WORK TO COMPLETE>
Going by the comments about what to call adults, in which state does the writer who was raised in Louisiana live now?

PAGE TEXT>
-- Opening Marker --

I prefer to just be called Jamie, but I understand the Miss First Name thing. I’d rather not ever be called Mrs. Last Name. haha!! Way to formal for me. The way we grew up, we just called everyone by their name. I had never heard of Miss First name until we moved to South Georgia. :) I am teaching my son proper southern manners though.
I live in Oregon but was raised in Louisiana. SO even though we live in an area that it is very casual, I have alwasy introdiced my friends as Miss___. And I will say it has caught on with alot of my other friends. I love keeping the sweetness of this tradition.
I’m from Minnesota and around here most children call adults by their first name. My children though, will be calling all adults Mr. or Mrs. Last name until they are adults themselves. I usually introduce myself to their friends as Mrs. Last name and the kids just go with it.
My girls are adults; they still call some of my closest friends Miss First Name and some of my other friends Mrs Last Name.
I am still called Miss Leigh by some of my friend’s adult kids and I love it. Some call me Mrs E., and I like that, too.
I never let my girls when they were children call an adult by their first name, always a Miss or Mrs.
I was raised in the South and raised my kids in Texas.
Here in south Georgia, it’s Miss First Name, and that’s the way I like it. When we lived in the Atlanta area my son was corrected by his friend’s mother for saying, “Yes, m’am,” to her. (She was from New York.) What I want to know is what everyone calls their mother-in-law. My husband has always called my Mama by her first name, so I do the same with his mother, but it still feels weird after all these years (27 to be exact).
Since we have had kids we call our MILs by their grandma name. Actually come to think of it around here anyone that’s a grandma is called by their grandma name. I even started calling my best friends mom MiMi after she started having grandchildren. Texas Panhandle.
I wonder about the MIL thing, too! I was 17 when my husband and I started dating, so his mom was Mrs Last Name. I never knew when/how to make the switch so now after 13 years together–9 married–and two kids, it’s just super awkward and I avoid calling her anything at all! My FIL still calls his 85-year-old in-laws Mr and Mrs Last Name
My son (27) is about to get married. His fiance still calls me Mrs. Last Name. I hope she’ll feel comfortable enough to switch to my first name before too long, but I understand the awkwardness. It took me a few years to make the switch with my MIL.
My MIL was Mrs. Last Name until grands… then she became Grandma. Can’t call her by her first name. Just can’t do it.
I grew up in Houston and Southern California (parents are from the Midwest) and we called everyone by Mr./Mrs./Miss Last Name. Some of my friends were allowed to call other adults by just their first name; I tried that once when referencing my neighbor in a story to my mom. Didn’t fly…at all. I had never heard of anyone using Mr./Mrs./Miss First Name until I was in high school; some of my friends used it for their close friends’ parents, but I just assumed that was because they had known each other forever.

-- Closing Marker --

SOURCE DATA>

-- Opening Marker --

| Formula | Symmetry | Theory | Result |
|---|---|---|---|
| trigonal RbLiSeCl$_{6}$ | No. 149 | r2SCAN+rVV10 | ab-plane hole mass 17 m_e; m$_{h}$* (∥ c) 36 m_e |
| monoclinic Sr$_{3}$CdTa$_{2}$O$_{9}$ | No. 5 | r2SCAN shifted to the HSE06 gap | E$_{onset}$ (direct absorption, α = 1/μm) 5.48 eV; computed excess of the optical onset over the energy gap 0.21 eV; E$_{onset}$ (direct absorption, α = 10/μm) 5.80 eV; α at 589 nm (direct transitions only) 0.00 per μm; ideal solar cell efficiency for a 0.5 μm thick absorber with direct absorption only 0.0 % |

-- Closing Marker --

ANSWER BOX>
Oregon